Thomas Tuchel's Frustration Over National Anthem Moment
Thomas Tuchel cut a frustrated figure after the final whistle, and not just because of the result.
What should have been a landmark moment in his career – standing for the national anthem, taking in his team on the biggest stage – was, in his eyes, hijacked by a crush of cameras and lenses on the touchline.
“I have to tell you something. I'm begging FIFA to change the position of the photographers in the national anthem, because I could not see my team,” Tuchel said, his irritation clear as he relived the scene. “It was a very special moment, and I was standing in front of a wall of 50 photographers and I could not see one single player.”

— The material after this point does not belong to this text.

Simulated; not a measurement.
{"formula": "CsTlPuTe3", "space_group": "P2_1/m", "property": "magnetic ground state among collinear orders", "method": {"name": "r²SCAN+rVV10", "program": "dft", "known_error": "On compounds of Ce, Yb and the actinides in our tests, it told rightly whether a magnet has a net moment or is an antiferromagnet in 29 of 41, and gave moments to 30 of 43 that have no magnetic order."}, "notes": ["The moments are spins alone, and a site's is that within a sphere whose radius is about 0.4 of its atom's shortest bond.", "A label such as Te1 counts that element's sites, in the structure's order.", "The values with spin–orbit coupling rest on a further run, with no atom moved and the spins started along c. All the others leave it out. A small change in an actinide's spin doesn't show that the coupling matters little.", "The polarisation is averaged over about 0.1 eV.", "A partly filled 5f shell has several states in r²SCAN, and a calculation can end in one that is up to 0.1 eV per atom above the lowest, with another gap and another ranking of the magnetic orders. In our tests, r²SCAN's volumes for metals with moments on plutonium ran from 6% too small to 10% too large.", "The moments on plutonium are the spins alone, without the orbital moment, which opposes the spin and is usually as large or larger. The real moments on plutonium, and their order, may be quite different, and in many such metals they vanish. With five 5f electrons plutonium's real moment is about 1 μB at most, and with six it is zero, so a larger spin here doesn't mean a larger real moment.", "DFT can miss strong correlation in the 5f bands of plutonium, so the real states at the Fermi level may be quite different.", "r²SCAN+rVV10 can give a metal moments that are too large, or that the real one lacks, and can choose the wrong order."], "caution": "Some of these results are doubtful; see the notes after them.", "values": {"magnetic_order": "ferromagnetic", "kind_of_order_is_decided_in_this_method": false, "net_moment_μB_per_formula_unit": 4.46, "magnetisation_T": 0.22, "site_moments_μB": {"Pu": 4.74, "Te1": -0.1, "Te2": -0.16, "Te3": -0.1}, "spin_polarisation_at_fermi_level_percent": 79, "with_spin_orbit": {"sizes_of_spin_moments_μB": {"Pu": 4.5, "Te": 0.1}, "net_spin_moment_μB_per_formula_unit": 4.34}, "without_it_on_the_same_k_points": {"sizes_of_spin_moments_μB": {"Pu": 4.74, "Te": 0.12}, "net_spin_moment_μB_per_formula_unit": 4.43}, "list_of_orders_from_another_structure_or_filling": [{"order": "spins opposed in 3/4 of the Pu–Pu pairs at 4.47 Å, half at 8.96 Å and half at 9.06 Å", "energy_meV_per_magnetic_atom": -8.1}, {"order": "parallel spins", "energy_meV_per_magnetic_atom": 0}, {"order": "spins opposed in none of the Pu–Pu pairs at 4.47 Å, all at 8.96 Å and all at 9.06 Å", "energy_meV_per_magnetic_atom": 1.8}, {"order": "spins opposed in none of the Pu–Pu pairs at 4.47 Å, all at 8.96 Å and none at 9.06 Å", "energy_meV_per_magnetic_atom": 5.3}]}, "structure": {"cell": {"a": 10.357, "b": 4.454, "c": 10.697, "beta": 105.66}, "sites": [["Cs", "2e", 0.1818, 0.25, 0.2239], ["Tl", "2e", 0.1174, 0.25, 0.5526], ["Pu", "2e", 0.6478, 0.25, 0.1568], ["Te", "2e", 0.1418, 0.25, 0.8422], ["Te", "2e", 0.561, 0.25, 0.8567], ["Te", "2e", 0.6785, 0.25, 0.4501]], "relaxed_in": "r²SCAN+rVV10", "starting_structure": "a calculated one from the Alexandria database"}, "ground_state": {"method": "r²SCAN+rVV10", "program": "dft", "energy_above_hull_meV_per_atom": 66}, "notes_on_the_results": {"notes": ["By their coarse meshes of k-points, the list's energies can be several meV off.", "The runs in the list of orders had another structure, spin state or filling of the orbitals than the ground state, so their energies don't measure the coupling of its spins.", "The magnetic order is undecided, since an order that lay near or below parallel spins in rougher runs has no final run on this structure. The values are for the lowest that has one.", "This is the lowest state found from nine collinear starts. The list's distances and energies, per Pu, are from rougher runs with fewer k-points, on the structure to which parallel spins first relaxed. With the two compared states relaxed and with the full k-points, the best other state lies 7.4 meV per Pu higher. The list leaves out further states, from +5.4 up.", "Parallel spins gain 20 meV per Pu by a distortion that changes the crystal's symmetry, to which an opposed order led. Much of that gain may come from another filling of the f orbitals, and not from the atoms' moves.", "A distortion to a lower symmetry strains the crystal by up to 0.5% and shifts atoms by up to 0.02 Å, which is averaged out in the structure that is given.", "Another order, which lay 1.8 meV per Pu above parallel spins in the rougher runs, has no final run on this state's structure. So their lead may be smaller."]}}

For a coach who has climbed from the grassroots to the elite, that anthem is not a formality. It is a private checkpoint, a chance to lock eyes with his players before the noise takes over. Instead, he found himself staring at a barricade of bodies and equipment, shut off from the very group he was about to lead into battle.
“It ruined a little bit my experience. It is very emotional,” he admitted. “When I was young and when I started coaching, this was too big to dream of this kind of occasion.”

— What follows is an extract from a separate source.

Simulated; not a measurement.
{"formula": "TmAu", "space_group": "Pm-3m", "property": "relaxed structure and ground state", "method": {"name": "BEEF-vdW", "program": "VASP 6.6.1", "in_general": "The crystal is relaxed with density functional theory in VASP, a plane-wave PAW code, using BEEF-vdW, a nonlocal van der Waals functional that was trained on molecules, solids and surfaces, with spin. DFT starts from a learned potential's guess (PET-MAD or PET-OMat) where that lies near the starting structure, and from the starting structure too where the guess goes far. A few collinear magnetic orders are tried wherever a moment survives, and the relaxation keeps the starting symmetry unless such an order lowers it. All this is at 0 K, for perfectly ordered crystals, without zero-point energy, spin–orbit coupling or a Hubbard U. VASP gives the energies, forces and stresses, and our own optimiser moves the atoms and the cell, with the stress corrected for the finite cutoff.", "caveats": ["Holding 4f in the core can leave false steps in formation energy against La and Lu, which keep it in the valence. We haven't measured them in BEEF-vdW. A frozen 4f shell overstates the lanthanides' contraction. In our r²SCAN tests against measured cells, insulators' volumes were typically 2% too large with Pr or Nd and 1 to 2% too small with Dy to Tm, against 0.5% too large with Y, La or Lu.", "Our PAW files hold the 4f electrons of Tm in the core, as those of a trivalent ion, so its 4f moments and levels are left out unless a method treats that shell by name."]}, "notes": ["Tm is calculated as trivalent, with its 4f electrons held in the core, so their moment and levels are left out.", "Holding 4f in the core can leave false steps in formation energy against La and Lu, which keep it in the valence. We haven't measured them in BEEF-vdW. A frozen 4f shell overstates the lanthanides' contraction. In our r²SCAN tests against measured cells, insulators' volumes were typically 2% too large with Pr or Nd and 1 to 2% too small with Dy to Tm, against 0.5% too large with Y, La or Lu."], "values": {"volume_Å3_per_atom": 22.78, "density_g_per_cm3": 13.33, "formation_energy_eV_per_atom": -0.854, "band_gap_eV": 0.0, "magnetic_order_without_4f_moments": "none"}, "structure": {"cell": {"a": 3.572}, "sites": [["Tm", "1a", 0, 0, 0], ["Au", "1b", 0.5, 0.5, 0.5]], "relaxed_in": "BEEF-vdW", "starting_structure": "a measured one from the Crystallography Open Database", "before_relaxation": {"space_group": "Pm-3m", "cell": {"a": 3.52}, "sites": [["Tm", "1a", 0, 0, 0], ["Au", "1b", 0.5, 0.5, 0.5]]}}, "measured": ["Measured at an unlisted temperature: a = 3.520 Å (McMasters et al., Journal of the Less Common Metals, 1971; COD 1510316). The relaxed volume is 4.5% larger."], "notes_on_the_results": {"notes": ["Relaxed TmAu: space group Pm-3m, 2 atoms in the primitive cell, 22.78 Å³ per atom, 13.33 g/cm³", "Neighbours: Tm has 8 Au at 3.09 Å and 6 Tm at 3.57 Å. Au has 8 Tm at 3.09 Å and 6 Au at 3.57 Å.", "Formation energy: −0.854 eV per atom, from hcp Tm (space group P6_3/mmc) and fcc Au (space group Fm-3m).", "Magnetism: no moments. No lower state came from starting with parallel or opposed spins. Tm's 4f moment is left out, since its 4f electrons are held in the core.", "Band gap (BEEF-vdW): none, so it is a metal. The density of states at the Fermi level, averaged over about 0.1 eV, is 0.48 per eV per atom."]}, "run_times": {"this_calculation": ["VASP, BEEF-vdW single point, 6 runs (light settings): from 11 s (2 atoms, 5×5×5 k-mesh, spin-polarised) to 73 s (4 atoms, 432 k-points, spin-polarised) on 16 vCPUs, summing to 3.6 min.", "The learned potential PET-OMat, finite-difference Hessian to precondition DFT's relaxation, 2 runs (2 atoms): 6 s each on 4 vCPUs (Intel Xeon).", "VASP, BEEF-vdW relaxation, 2 runs (2 atoms, 3 steps): 43 s (11×11×11 k-mesh) and 66 s (2,916 k-points) on 16 vCPUs (AMD EPYC).", "VASP, BEEF-vdW single point with band energies (2 atoms, 11×11×11 k-mesh, bands at 118 k-points): 44 s on 16 vCPUs (AMD EPYC).", "Together these used 1.7 vCPU-hours."]}}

The complaint was not about a bad angle for the television cameras or a minor inconvenience on the sideline. Tuchel’s appeal went straight to the game’s organisers, a pointed request for FIFA to rethink how it stages one of football’s most symbolic rituals.
On a night that should have been about the team in front of him, the coach was left looking at a wall of photographers and wondering how such a simple moment had been allowed to slip away.